Speaking at a conference in Michigan, Chris Grundler, director of the EPA's Office of Transportation and Air Quality, said that no decision has been made on dictating a 54.5-mpg corporate average fuel economy by 2025, and a decision won't come for another three years. It appears that the officially proposed target, declared in mid-2011, has become fact for many people. But it's nowhere near fact, it's still only a proposal.

Between now and 2025 the EPA is conducting studies on where fuel economy technology stands at the moment and getting public comment. A preliminary report on features like direct injection engines, start-stop systems, and small-displacement turbocharged motors is going to come out in June 2016. As part of that, the EPA will also look at customer response to the technologies, Grundler says that, at the moment, buyers are in favor of most of them, save for stop-start and CVTs. An important part of the consumer equation will be what people are actually buying, so if the small crossover boom continues for years hence, Grundler said, "The standards adjust with sales mix. We are not forcing everyone into small cars."

After the 2016 report, the EPA will gather public comments. Then, taking those into account, the final decision will come around April 2018, and it is still wide open: the proposed target could remain the same, or go up or down. "The EPA administrator makes the final decision," Grundler said, "and he will work for the next president."

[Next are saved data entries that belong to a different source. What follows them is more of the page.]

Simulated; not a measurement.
{"formula": "MgZn2O3", "space_group": "Immm", "property": "spin–orbit splittings at the band edges", "method": {"name": "r²SCAN with spin–orbit coupling", "program": "dft", "known_error": "In our tests on 11 semiconductors with no atom heavier than tellurium, r²SCAN's split-off energies were typically 5% under the measured ones (in Carrier and Wei, arXiv:cond-mat/0403409), while its gaps are usually too narrow, and its spin splittings have had only one test against measurement (Sakano et al., arXiv:1205.3005)."}, "notes": ["The bands, and so the gap, were made self-consistent with spin–orbit coupling, with no atom moved.", "The crystal has an inversion, which with time reversal keeps every level twofold, so no band's spins are split.", "Coordinates of k are in the reciprocal axes of the conventional cell.", "The remaining notes are on the crystal's structure and ground state.", "The gap of an oxide of Zn, Cd, In or tetravalent Sn in r²SCAN is often half the real one."], "caution": "The crystal's structure or ground state is in some doubt; see the notes after the results.", "structure": {"cell": {"a": 3.007, "b": 4.246, "c": 9.005}, "sites": [["Mg", "2a", 0, 0, 0], ["Zn", "4i", 0, 0, 0.3324], ["O", "2d", 0.5, 0, 0.5], ["O", "4j", 0.5, 0, 0.1633]], "relaxed_in": "r²SCAN", "starting_structure": "a calculated one from the Alexandria database"}, "values": {"r²SCAN_gap_without_the_coupling_eV": 2.41, "r²SCAN_gap_with_the_coupling_eV": 2.41, "valence_top_at": "near k = (0.03, 0.57, 0)", "conduction_bottom_at": "Γ", "valence_spin_splitting_meV": 0, "valence_spin_splitting_coefficient_α_eV_Å": 0, "conduction_spin_splitting_meV": 0, "conduction_spin_splitting_coefficient_α_eV_Å": 0}, "measured": ["Measured on MgZn2O3 (alloy, P63mc): band gap 3.99 eV (film, optical transmission)."], "ground_state": {"method": "r²SCAN", "program": "dft", "energy_above_hull_meV_per_atom": 65, "magnetic_order": "none"}, "notes_on_the_results": {"notes": ["Without the coupling, neither edge is a threefold level that lies clear of the other bands, so no split-off energy is given.", "The remaining notes are on the crystal's structure and ground state.", "Another structure of this formula, one from Alexandria in space group Cc, lies 18 meV per atom below the crystal."]}, "run_times": {"this_property": ["r²SCAN+SOC single point with band energies (6 atoms, 144 k-points, with a search for the band edges over many further k-points): 6 s on 16 vCPUs (AMD EPYC)."]}}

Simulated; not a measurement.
{"formula": "Mg6IrAu5", "space_group": "Cmmm", "property": "electric field gradients and quadrupole couplings", "method": {"name": "r²SCAN", "program": "dft", "known_error": "In our tests on 74 crystals, 83 quadrupole couplings of various elements lay typically 10% from the measured ones, and within 25% four times in five, though small ones can be far off."}, "notes": ["Spin–orbit coupling is left out, which can move the gradients at and beside Ir and Au. In our tests it moved some heavy elements' by next to nothing, and Bi's in Bi₂Se₃ by over half."], "caution": "Some of these results are doubtful; see the notes after them.", "values": {"sites": null}, "structure": {"cell": {"a": 4.65, "b": 14.008, "c": 6.25}, "sites": [["Mg", "4k", 0, 0, 0.2432], ["Mg", "8n", 0, 0.3379, 0.2441], ["Ir", "2b", 0.5, 0, 0], ["Au", "2c", 0.5, 0, 0.5], ["Au", "4i", 0, 0.1652, 0], ["Au", "4j", 0, 0.171, 0.5]], "relaxed_in": "r²SCAN", "starting_structure": "a calculated one from the Alexandria database"}, "ground_state": {"method": "r²SCAN", "program": "dft", "energy_above_hull_meV_per_atom": 20, "magnetic_order": "none"}, "notes_on_the_results": {"notes": ["The gradients are for atoms at rest. Vzz is the tensor's principal value of largest size, in 10²¹ V/m², and η its asymmetry. C_Q is the size of eQVzz/h, for ¹⁹⁷Au, which has spin 3/2 and Q = +547 mb (Stone, IAEA, INDC(NDS)-0833, 2021). A site's number counts its element's sites in the structure's order. None is given as a value, since a gradient at Au didn't settle.", "At Au1, Vzz = −22.3 along c and η = 0.02, so ¹⁹⁷Au has C_Q = 295 MHz and its NQR line at 147 MHz. A coarser mesh of k-points changes it by 6%.", "At Au2, Vzz = +3.07 along c and η = 0.66, so ¹⁹⁷Au has C_Q = 40.6 MHz and its NQR line at 21.7 MHz. A coarser mesh of k-points changes it by 11%.", "The gradient at Au3 didn't settle, since its Vzz of about −2.40 changes by 1.03 on a coarser mesh of k-points.", "By Löwdin's projections, Au1's d orbitals hold 9.81 electrons, and dxy + dx²−y² − (dxz + dyz)/2 − dz² is +0.03, with z along the axis of Vzz; Au2's d orbitals hold 9.83 electrons, and dxy + dx²−y² − (dxz + dyz)/2 − dz² is 0.00, with z along the axis of Vzz. These counts move charge from anions to cations, so they compare only between sites with like neighbours, and to about 0.03 electron. A positive imbalance makes Vzz more positive, but uneven p orbitals, which aren't counted, often outweigh it.", "Vzz at other sites: Mg1 −0.81, Mg2 −0.68, Ir −4.73 (with η = 0.84, so of unsure sign).", "At another element's site that isn't called unsure, a coarser mesh of k-points may change the gradient by up to a quarter, or by 0.04 × 10²¹ V/m² where it is small."]}, "run_times": {"this_property": ["r²SCAN single point with electric field gradients (12 atoms, 900 k-points, 800 eV cutoff): 50 s on 16 vCPUs (AMD EPYC).", "r²SCAN single point with electric field gradients (12 atoms, 432 k-points, 800 eV cutoff): 1.8 min on 4 vCPUs (AMD EPYC).", "r²SCAN single point (12 atoms, 432 k-points): 49 s on 4 vCPUs (AMD EPYC).", "Together these used 24 vCPU-minutes."]}}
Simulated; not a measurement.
{"formula": "CsI", "space_group": "Pm-3m", "property": "the cohesive energy, and the share of it that comes from correlation", "method": {"name": "AFQMC on cohesion, starting from the crystal as relaxed in r²SCAN+rVV10", "program": "Our DFT code; VASP 6.6.1", "as_run": ["Our DFT code calculated the energy by auxiliary-field quantum Monte Carlo (AFQMC) for the structure that r²SCAN+rVV10 relaxed, in a supercell of 4 atoms at one k-point, with a basis made from PBEsol's orbitals. VASP carried it to the infinite crystal by the random-phase approximation (RPA) on Hartree–Fock orbitals."], "by_quantity": ["cohesive energy: AFQMC"], "in_general": "Auxiliary-field quantum Monte Carlo (AFQMC), without a constraint, in a supercell of up to 168 electrons, carried to the infinite crystal by Hartree–Fock and the random-phase approximation (RPA). It leaves out vibrations and spin–orbit coupling. Our DFT code does the random walk, with harder atomic datasets than a ground state's, at their own cutoff. VASP gives Hartree–Fock and the RPA. Our own scripts choose the supercells, extrapolate in the basis and the k-mesh, and add the parts.", "caveats": ["The error is judged from tests against measurements, the walk's noise and the supercell's shape."]}, "notes": ["Our DFT code calculated the energy by auxiliary-field quantum Monte Carlo (AFQMC) for the structure that r²SCAN+rVV10 relaxed, in a supercell of 4 atoms at one k-point, with a basis made from PBEsol's orbitals. VASP carried it to the infinite crystal by the random-phase approximation (RPA) on Hartree–Fock orbitals.", "All of these leave out spin–orbit coupling, which lowers a free atom of I. That would make a measured cohesive energy lower by up to 0.15 eV per atom, which the error doesn't include.", "The error is judged from tests against measurements, the walk's noise and the supercell's shape. Much of it cancels between two forms of one formula, whose corrections have differed by about 0.02 eV per atom in our runs. The walk had 104 orbitals, and was carried to a complete basis by walking with more for each electron in a cell of 2 atoms."], "caution": "Some of these results are doubtful; see the notes after them.", "structure": {"cell": {"a": 4.537}, "sites": [["Cs", "1a", 0, 0, 0], ["I", "1b", 0.5, 0.5, 0.5]], "relaxed_in": "r²SCAN+rVV10", "starting_structure": "a measured one from the Crystallography Open Database"}, "values": {"cohesive_energy_by_AFQMC_in_eV_per_atom": 2.89, "correction_by_AFQMC_to_the_cohesive_energy_in_eV_per_atom": -0.03, "share_of_the_cohesive_energy_that_comes_from_correlation_in_%": 31}, "notes_on_the_results": {"notes": ["Cohesive energy by AFQMC: 2.89 ± 0.07 eV per atom, from free atoms that are calculated in the same way, without zero-point motion.", "r²SCAN+rVV10 itself gives 2.92 eV per atom, so the correction by AFQMC is −0.03 ± 0.07.", "That correction is no more than its error, so it doesn't settle whether the two methods disagree.", "On the same structure, Hartree–Fock gives 1.99 eV per atom, and with the RPA's correlation on its orbitals it gives 2.72. The walk adds 0.17 to that, since the RPA overstates the free atoms' correlation more than the crystal's. So correlation gives 31 ± 1% of the cohesive energy."], "on_the_method": {"uncertainty_of_the_calculation": {"cohesive energy": "0.07 eV per atom"}}}, "run_times": {"this_calculation": ["Our DFT code, PBEsol ground state (2 atoms, 3×3×3 k-mesh): 1 s on 4 vCPUs (Intel Xeon).", "Our DFT code, free-projection AFQMC energy with its PBEsol orbitals, 4 runs (1 k-point): from 17 s (2 atoms, 16 correlated electrons, 52 orbitals, statistical error of 1.1 meV per atom) to 3.0 min (2 atoms, 16 correlated electrons, 184 orbitals, statistical error of 1.8 meV per atom) on 16 vCPUs (Intel Xeon), summing to 5.5 min."]}}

He also said that he expects highly-efficient gasoline engines to remain at the forefront of fuel economy gains. Right now, if we use 54.5-mpg number as the guide, the EPA says automakers are ahead of schedule, and UK automaker consulting firm Ricardo said the standard is "attainable using known technology and minor electrification." So in spite of the occasional grumbling, it's probably best to think of the proposal as the real deal for now.